2

I have a huge log file (several GBs), but somehow there is binary data (grep is annoyed by it) in there, which of course shouldn't be.

I know how I can read the file anyway.

I don't know how I can find the bad binary data in it so I maybe can pin point where it's logged looking at the text around it?

keiki
  • 403
  • 5
  • 12

4 Answers4

3

I've just hit the exact same problem (although it's only a multi-megabyte log file). As with a lot of problems, it just takes a couple of commands together.

cmp /path/to/file.log <(strings /path/to/file.log)

cmp compares files and tells you where they differ (unlike diff, which tells you how they differ). strings returns valid text strings from binary files. <(…) lets you treat the output of a command as a file descriptor into another command.

Basically, you compare the log file with the text strings in the log file so that you find where they first differ.

For example, I get A and B differ: byte 1450315, line 6390. Running tail -n +6390 /path/to/file.log | less shows the log starting at the "bad" line, or you can pipe through | hexdump -C | less to see the hex (piping through head -n 1 didn't work for me because the binary was \x00 characters, which only showed when there was a pager)

(Note: This may not work well with multi-gigabyte logs if the machine does not have sufficient memory - I don't know how memory efficient strings and cmp are)

→ What is needed: In the forum thread about binary data in a log file, at which byte and line does the example comparison report a difference?

→ Source information:
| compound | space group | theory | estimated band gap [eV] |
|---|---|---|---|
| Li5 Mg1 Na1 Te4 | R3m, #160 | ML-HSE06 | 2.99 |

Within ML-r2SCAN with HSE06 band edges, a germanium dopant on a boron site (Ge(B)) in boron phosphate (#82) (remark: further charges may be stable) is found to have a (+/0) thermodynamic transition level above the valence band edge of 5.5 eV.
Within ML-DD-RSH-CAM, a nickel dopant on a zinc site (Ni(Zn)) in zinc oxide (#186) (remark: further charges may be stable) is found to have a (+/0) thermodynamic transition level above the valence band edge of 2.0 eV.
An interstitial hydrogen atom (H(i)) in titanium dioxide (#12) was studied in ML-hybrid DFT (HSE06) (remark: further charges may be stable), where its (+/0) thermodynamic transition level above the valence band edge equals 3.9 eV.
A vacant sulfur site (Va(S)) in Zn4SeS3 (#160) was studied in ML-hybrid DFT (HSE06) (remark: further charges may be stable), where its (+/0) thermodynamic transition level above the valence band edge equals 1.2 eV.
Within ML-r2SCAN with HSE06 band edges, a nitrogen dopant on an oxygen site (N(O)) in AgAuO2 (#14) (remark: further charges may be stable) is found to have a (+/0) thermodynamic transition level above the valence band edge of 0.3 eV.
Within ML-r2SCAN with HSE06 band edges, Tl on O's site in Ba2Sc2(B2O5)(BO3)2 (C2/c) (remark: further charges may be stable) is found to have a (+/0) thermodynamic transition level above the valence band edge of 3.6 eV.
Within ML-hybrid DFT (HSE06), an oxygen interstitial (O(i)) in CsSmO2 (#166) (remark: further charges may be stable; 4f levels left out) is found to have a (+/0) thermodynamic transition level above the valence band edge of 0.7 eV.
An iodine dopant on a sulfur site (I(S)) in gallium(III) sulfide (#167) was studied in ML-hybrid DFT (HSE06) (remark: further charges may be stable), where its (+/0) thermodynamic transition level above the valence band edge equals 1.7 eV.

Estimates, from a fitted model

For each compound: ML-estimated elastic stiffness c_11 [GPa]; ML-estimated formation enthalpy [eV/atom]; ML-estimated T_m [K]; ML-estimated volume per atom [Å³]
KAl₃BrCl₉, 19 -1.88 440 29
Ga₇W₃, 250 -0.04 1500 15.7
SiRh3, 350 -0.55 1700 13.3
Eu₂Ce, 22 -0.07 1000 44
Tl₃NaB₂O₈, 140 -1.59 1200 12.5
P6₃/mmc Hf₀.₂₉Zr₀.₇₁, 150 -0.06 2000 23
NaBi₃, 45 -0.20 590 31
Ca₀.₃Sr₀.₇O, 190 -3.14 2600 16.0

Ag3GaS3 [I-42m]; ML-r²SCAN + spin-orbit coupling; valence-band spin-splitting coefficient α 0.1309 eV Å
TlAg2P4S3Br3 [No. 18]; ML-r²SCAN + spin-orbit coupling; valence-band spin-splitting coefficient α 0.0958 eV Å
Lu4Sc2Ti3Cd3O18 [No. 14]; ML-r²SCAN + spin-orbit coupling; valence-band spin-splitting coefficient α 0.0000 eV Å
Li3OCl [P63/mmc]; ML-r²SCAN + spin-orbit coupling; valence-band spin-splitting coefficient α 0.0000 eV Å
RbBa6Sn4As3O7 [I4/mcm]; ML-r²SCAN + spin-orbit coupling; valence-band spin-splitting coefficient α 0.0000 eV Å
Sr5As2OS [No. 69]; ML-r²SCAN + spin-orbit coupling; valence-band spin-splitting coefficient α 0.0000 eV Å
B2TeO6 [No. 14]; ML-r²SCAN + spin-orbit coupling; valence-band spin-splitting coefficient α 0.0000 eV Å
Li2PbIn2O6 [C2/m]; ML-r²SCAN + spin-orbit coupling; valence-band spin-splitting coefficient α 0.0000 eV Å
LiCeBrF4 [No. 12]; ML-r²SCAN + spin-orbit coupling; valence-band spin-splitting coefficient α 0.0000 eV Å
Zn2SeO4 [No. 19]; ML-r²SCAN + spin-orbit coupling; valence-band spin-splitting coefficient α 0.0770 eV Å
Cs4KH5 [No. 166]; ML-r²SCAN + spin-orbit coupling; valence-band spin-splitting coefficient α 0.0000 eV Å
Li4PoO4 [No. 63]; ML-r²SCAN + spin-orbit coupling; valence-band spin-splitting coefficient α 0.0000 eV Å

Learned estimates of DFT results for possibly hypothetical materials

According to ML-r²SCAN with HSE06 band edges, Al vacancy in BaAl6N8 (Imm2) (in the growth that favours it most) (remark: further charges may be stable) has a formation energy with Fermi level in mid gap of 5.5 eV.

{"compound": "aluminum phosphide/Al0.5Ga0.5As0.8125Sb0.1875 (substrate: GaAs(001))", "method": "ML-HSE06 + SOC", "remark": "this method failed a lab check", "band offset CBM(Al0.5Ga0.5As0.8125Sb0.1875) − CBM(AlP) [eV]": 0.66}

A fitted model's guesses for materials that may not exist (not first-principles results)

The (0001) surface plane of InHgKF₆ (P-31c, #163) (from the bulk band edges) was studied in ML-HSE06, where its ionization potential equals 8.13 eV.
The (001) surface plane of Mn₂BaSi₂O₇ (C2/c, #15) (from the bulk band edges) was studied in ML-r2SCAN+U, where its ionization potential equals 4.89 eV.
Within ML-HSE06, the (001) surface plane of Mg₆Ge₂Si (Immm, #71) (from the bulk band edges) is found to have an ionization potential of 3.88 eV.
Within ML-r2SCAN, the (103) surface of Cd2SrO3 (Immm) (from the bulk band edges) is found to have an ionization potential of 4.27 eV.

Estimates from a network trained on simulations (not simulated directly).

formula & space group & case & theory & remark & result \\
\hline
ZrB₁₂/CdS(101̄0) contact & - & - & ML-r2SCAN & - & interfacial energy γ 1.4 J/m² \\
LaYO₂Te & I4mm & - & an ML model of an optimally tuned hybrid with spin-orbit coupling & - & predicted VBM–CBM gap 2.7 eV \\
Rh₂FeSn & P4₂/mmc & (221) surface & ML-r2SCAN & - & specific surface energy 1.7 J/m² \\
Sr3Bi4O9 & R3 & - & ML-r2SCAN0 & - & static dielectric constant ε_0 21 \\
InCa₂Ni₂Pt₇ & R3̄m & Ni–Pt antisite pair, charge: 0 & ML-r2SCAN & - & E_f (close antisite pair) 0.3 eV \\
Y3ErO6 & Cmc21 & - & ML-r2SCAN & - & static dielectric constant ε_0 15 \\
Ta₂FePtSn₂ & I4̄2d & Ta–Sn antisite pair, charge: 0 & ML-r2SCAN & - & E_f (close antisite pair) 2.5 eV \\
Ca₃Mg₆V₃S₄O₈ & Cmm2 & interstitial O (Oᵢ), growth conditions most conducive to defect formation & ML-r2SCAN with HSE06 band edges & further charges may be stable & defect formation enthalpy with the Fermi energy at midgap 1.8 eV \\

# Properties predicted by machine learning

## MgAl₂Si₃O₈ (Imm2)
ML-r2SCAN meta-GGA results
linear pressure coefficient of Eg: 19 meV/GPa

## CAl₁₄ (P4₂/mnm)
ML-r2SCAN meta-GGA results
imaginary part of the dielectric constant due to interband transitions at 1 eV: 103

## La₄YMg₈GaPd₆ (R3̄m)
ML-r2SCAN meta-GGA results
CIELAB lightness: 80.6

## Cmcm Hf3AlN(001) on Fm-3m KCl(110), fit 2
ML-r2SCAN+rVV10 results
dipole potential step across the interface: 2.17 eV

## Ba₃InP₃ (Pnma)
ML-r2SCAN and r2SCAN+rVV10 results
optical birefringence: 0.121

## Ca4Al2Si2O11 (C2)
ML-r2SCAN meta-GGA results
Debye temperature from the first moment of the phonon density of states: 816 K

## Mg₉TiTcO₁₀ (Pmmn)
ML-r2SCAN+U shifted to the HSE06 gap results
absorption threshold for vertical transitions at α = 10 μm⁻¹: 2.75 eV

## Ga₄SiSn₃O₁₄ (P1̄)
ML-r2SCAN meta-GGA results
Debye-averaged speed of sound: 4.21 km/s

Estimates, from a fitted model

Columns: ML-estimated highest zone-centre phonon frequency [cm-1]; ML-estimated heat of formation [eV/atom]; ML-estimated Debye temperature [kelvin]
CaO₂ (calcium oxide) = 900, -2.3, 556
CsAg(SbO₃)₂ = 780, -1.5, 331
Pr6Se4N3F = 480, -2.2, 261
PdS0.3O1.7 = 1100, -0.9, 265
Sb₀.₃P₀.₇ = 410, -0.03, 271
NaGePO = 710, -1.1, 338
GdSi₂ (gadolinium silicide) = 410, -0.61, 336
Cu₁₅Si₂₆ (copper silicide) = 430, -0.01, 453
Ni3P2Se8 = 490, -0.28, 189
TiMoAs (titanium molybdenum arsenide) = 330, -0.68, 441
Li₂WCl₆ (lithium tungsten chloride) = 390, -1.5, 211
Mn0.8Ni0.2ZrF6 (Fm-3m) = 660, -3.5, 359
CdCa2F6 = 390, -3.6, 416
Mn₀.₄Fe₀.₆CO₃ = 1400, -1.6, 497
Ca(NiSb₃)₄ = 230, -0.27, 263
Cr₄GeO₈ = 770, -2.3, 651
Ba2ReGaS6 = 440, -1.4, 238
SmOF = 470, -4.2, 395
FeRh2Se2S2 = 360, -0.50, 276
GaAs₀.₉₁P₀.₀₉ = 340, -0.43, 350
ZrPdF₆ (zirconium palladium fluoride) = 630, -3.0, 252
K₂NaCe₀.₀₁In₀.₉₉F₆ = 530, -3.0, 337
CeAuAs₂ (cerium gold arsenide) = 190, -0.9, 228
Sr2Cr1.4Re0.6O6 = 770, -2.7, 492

→ Finished exercise: Byte 1450315, line 6390.